# [ACTIVITY]
Once the line holding "According to DFT (r2SCAN), Sc4AlN5" is found in the listing below, write it out and each later line exactly, up to and including the one holding "According to DFT (r2SCAN), Ga2InScS6".
****
Simulation summary

At the HSE06@PBE level, M'-YTaO4 (P2/c) shows a calculated direct band gap of 6.379 eV. Experimentally, YTaO4 (C2/c) has a band gap of 5.0 eV (transmittance).

At the DFT (PBE) level, WCd2ZnN4 (Pc) (-1.5% biaxial strain in the (001) plane) shows a calculated E_gap of 1.53 eV.

According to PBE+D3(BJ), NbMoS2Se2 (Pm) has a density ρ of 6.042 g cm⁻³, an average distance from each atom to its closest neighbor of 2.466 Å, a lattice parameter a of 5.699 Å, a b-axis lattice constant of 3.293 Å, a c-axis lattice parameter of 6.337 Å and an angle between the a and c axes of the conventional cell of 108.3 degrees.

According to GW (G₀W₀@PBEsol), rocksalt SrSe has a calculated direct band gap of 4.157 eV. In experiments on it, the smallest direct gap is 4.47 eV (NaCl structure, 2 K, at X).

According to DFT (r2SCAN), HfTiCN (Cm) has a mean density of states in a window of roughly ±0.2 eV centred on E_F of 0.298 states/eV per atom.

According to DFT (PBEsol), cubic SrTiO3 (Pm-3m) has a V/N of 11.8 Å³/atom. In experiments on it, the volume is 11.91 Å³/atom (diffraction).

According to DFT (r2SCAN), Sc4AlN5 (I4/mmm) (at 10 GPa) (remark: without LO-TO splitting) has a highest phonon wavenumber at q = 0 (without LO–TO splitting) of 824 cm⁻¹.

According to DFT (PBEsol), Zn4S3Se (P3m1) (+1% biaxial strain in the (11-20) plane) has a V/N of 20.3 Å³/atom.

At the PET-OMat-S (machine-learned potential) level, TiNi6Ir2Si3 (Pm) shows a heat of formation of -0.53 eV/atom.

At the DFT (r2SCAN) level, W2Ta4HfC7 (R3m) (-0.75% biaxial strain in the (0001) plane) shows a lattice strain Δd/d_0 of the (0001) planes of 0.642 %.

According to DFT (r2SCAN), Ga2InScS6 (P-3m1) has a calculated E_gap of 0.37 eV.

According to DFT (PBE), CdGeN2 (R3m) (-1% biaxial strain in the (0001) plane) has a lattice strain Δd/d_0 of the (0001) planes of 0.572 %.

According to DFT (PBE), HfWN (Cm) (+3.38% shear strain between [100] and [001]) has a mean density of states in a window of roughly ±0.2 eV centred on E_F of 0.341 states/eV per atom, a strain energy per atom of 7.642 meV atom⁻¹ and a stress in shear of 5.309 GPa.

At the DFT (PBE) level, NbReS2Se2 (P3m1) shows a net magnetization of 0.05 μB per atom.

According to DFT (r2SCAN), AlSc4YN6 (Cm) has a V/N of 11.6 Å³/atom.

According to DFT (LDA), TaBiBa2O6 (I4/m) (+1.2% uniaxial strain along [001]) has a strain energy per atom of 1.595 meV atom⁻¹ and a uniaxial tensile stress (negative in compression) of 2.845 GPa.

PBEsol predicts that orthorhombic VMnCoCu (Pmmm) (remark: doubtful) has a D(E) averaged from about 0.2 eV below to about 0.2 eV above EF of 0.495 states/eV per atom, a mean magnitude of the group velocity on the Fermi surface of 3.197 10⁵ m/s, a near-EF spin polarization of -63.57 %, a largest local spin magnetic moment μ_spin of 2.033 μ_B, a magnetocrystalline anisotropy per atom (positive favours an easy axis over an easy plane) of -0.023 meV atom⁻¹ and a MAE per unit volume (positive for easy-axis anisotropy) of -0.331 MJ/m³. rev-vdW-DF2 predicts that Sc2Si4O11 (P-1) (at 3 GPa) has an average volume per atom of 13.8 Å³ per atom.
****
# [ANSWER BOX]
According to DFT (r2SCAN), Sc4AlN5 (I4/mmm) (at 10 GPa) (remark: without LO-TO splitting) has a highest phonon wavenumber at q = 0 (without LO–TO splitting) of 824 cm⁻¹.

According to DFT (PBEsol), Zn4S3Se (P3m1) (+1% biaxial strain in the (11-20) plane) has a V/N of 20.3 Å³/atom.

At the PET-OMat-S (machine-learned potential) level, TiNi6Ir2Si3 (Pm) shows a heat of formation of -0.53 eV/atom.

At the DFT (r2SCAN) level, W2Ta4HfC7 (R3m) (-0.75% biaxial strain in the (0001) plane) shows a lattice strain Δd/d_0 of the (0001) planes of 0.642 %.

According to DFT (r2SCAN), Ga2InScS6 (P-3m1) has a calculated E_gap of 0.37 eV.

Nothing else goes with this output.